I do like bug imagery, and bugs. (I like moths better than butterflies. Butterflies are too laden with twee symbolism, too overused as decorative motif. Butterflies are a monophyletic clade in Lepidoptera, and I only dimly grasp, at best, the wider significance of that although I could roughly define "monophyletic clade" using lots of hand gestures.)

But really, as far as I'm concerned, if you write, you're a writer. That doesn't mean you're a good writer, but come on, I take this seriously. It's the closest thing I have to a "vocation," and even if I had some other job, that would be the thing that pays the bills, writing being the important thing and the vital ambition.

What's that poem that's basically about this? The gist is that you spend years, you know, writing and developing shit and no one takes you seriously (e.g. "You wanna be a writer?") and then finally, at some point (e.g. book deal) everyone's all, Ooh, a writer! and it's like they suddenly get that you were one all along.

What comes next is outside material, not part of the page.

Machine-learning estimates for known or invented materials

With ML-r2SCAN+rVV10, we obtain for In$_{3}$Sb$_{4}$AsAu$_{8}$Se$_{16}$ in P2$_{1}$ a m$_{h}$* (∥ c) of 1.1 mₑ. With ML-r2SCAN+rVV10, we obtain for (NO)(B$_{2}$F$_{7}$) in P$\bar{3}$1m a m$_{h}$* (∥ c) of 14 mₑ. Calculations on Ca3LuAlO6 in R-3c with ML-r2SCAN+U yield a m$_{h}$* (∥ c) of 2.2 mₑ. With ML-r2SCAN+rVV10, we obtain for Cs2NaRhBr3Cl3 in P-3m1 a m$_{h}$* (∥ c) of 5 mₑ. With ML-DFT (r2SCAN), we obtain for Li$_{2}$Er$_{3}$AsO$_{8}$ in R$\bar{3}$m a m$_{h}$* (∥ c) of 4 mₑ. With ML-r2SCAN+rVV10, we obtain for Fr3Cs3Rb3Sb2I15 in R-3m a m$_{h}$* (∥ c) of 4 mₑ. Calculations on Rb$_{2}$Na$_{2}$GeSe$_{4}$ in Fddd with ML-r2SCAN+rVV10 yield a m$_{h}$* (∥ c) of 2.8 mₑ. With ML-r2SCAN+rVV10, we obtain for C$_{6}$H$_{24}$I$_{2}$N$_{4}$O$_{2}$ in P2$_{1}$/c a m$_{h}$* (∥ c) of 4 mₑ. With ML-r2SCAN+rVV10, we obtain for Cs$_{3}$OI in R3m a m$_{h}$* (∥ c) of 10 mₑ. With ML-r2SCAN+rVV10, we obtain for BaGe$_{7}$P$_{12}$ in R$\bar{3}$ a m$_{h}$* (∥ c) of 0.5 mₑ. Calculations on CaHg$_{2}$O$_{3}$ in C2 with ML-DFT (r2SCAN) yield a m$_{h}$* (∥ c) of 1.9 mₑ. Calculations on Pb$_{3}$Ga$_{3}$AsTi$_{2}$O$_{14}$ in P321 with ML-DFT (r2SCAN) yield a m$_{h}$* (∥ c) of 1.7 mₑ. Calculations on PrCuSe$_{2}$ in P2$_{1}$/c with ML-DFT (r2SCAN) yield a m$_{h}$* (∥ c) of 0.8 mₑ. With ML-r2SCAN+rVV10, we obtain for Cs$_{2}$TcFBr$_{5}$ in I4mm a m$_{h}$* (∥ c) of 4 mₑ. Calculations on Rb$_{2}$Na$_{2}$TiSe$_{4}$ in P4$_{2}$/mcm with ML-r2SCAN+rVV10 yield a m$_{h}$* (∥ c) of 1.9 mₑ. Calculations on Li2ScMnO4 in P42/m with ML-r2SCAN+U yield a m$_{h}$* (∥ c) of 4 mₑ. With ML-r2SCAN+U+rVV10, we obtain for KYMnCl$_{6}$ in P$\bar{3}$1c a m$_{h}$* (∥ c) of 15 mₑ. With ML-r2SCAN+rVV10, we obtain for FrSb$_{4}$F$_{13}$ in I4/m a m$_{h}$* (∥ c) of 5 mₑ. Calculations on Ti$_{3}$As$_{2}$(PO$_{4}$)$_{6}$ in R3 with ML-DFT (r2SCAN) yield a m$_{h}$* (∥ c) of 8 mₑ. With ML-r2SCAN+rVV10, we obtain for Cs$_{2}$Rb$_{5}$O$_{2}$Cl$_{3}$ in I4/mmm a m$_{h}$* (∥ c) of 10 mₑ. With ML-r2SCAN+rVV10, we obtain for RbHg$_{2}$AlSe$_{4}$ in I222 a m$_{h}$* (∥ c) of 1.2 mₑ. With ML-r2SCAN+rVV10, we obtain for CdAuS$_{2}$ in C2/m a m$_{h}$* (∥ c) of 0.7 mₑ. With ML-DFT (r2SCAN), we obtain for Na$_{2}$MgO$_{2}$ in Immm a m$_{h}$* (∥ c) of 4 mₑ. Calculations on Ba5(PO4)3Br in P63/m with ML-DFT (r2SCAN) yield a m$_{h}$* (∥ c) of 4 mₑ. With ML-r2SCAN+rVV10, we obtain for Y(SeH)Se in Pmn2$_{1}$ a m$_{h}$* (∥ c) of 0.9 mₑ. With ML-DFT (r2SCAN), we obtain for NaLi6Ag2P3 in C2221 a m$_{h}$* (∥ c) of 0.8 mₑ. With ML-r2SCAN+rVV10, we obtain for K2LaBiTe4 in P2/m a m$_{h}$* (∥ c) of 2.9 mₑ. With ML-r2SCAN+rVV10, we obtain for KDy$_{2}$Ag$_{3}$Te$_{5}$ in Cmcm a m$_{h}$* (∥ c) of 0.5 mₑ. Calculations on La2Pd2O5 in P42/m with ML-DFT (r2SCAN) yield a m$_{h}$* (∥ c) of 3 mₑ. Calculations on Mg$_{4}$SiP$_{4}$ in P4$_{2}$/nmc with ML-r2SCAN+rVV10 yield a m$_{h}$* (∥ c) of 1.2 mₑ. With ML-r2SCAN+rVV10, we obtain for MgZnS4 in P21/c a m$_{h}$* (∥ c) of 1.1 mₑ. With ML-DFT (r2SCAN), we obtain for KTlUO$_{4}$ in I4mm a m$_{h}$* (∥ c) of 1.7 mₑ.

Well, either that or they actually do think that you, as a writer, magically coalesced into existence at the signing of said book deal, whatever relevant writerly properties you had, or activities you engaged in, being the piled gunpowder that isn't necessarily going to ignite, the wet questionable firework, the setup. For the punchline. This is a tangle of pseudo-metaphors.

I am glad the strike tag works on this. I was afraid it wouldn't.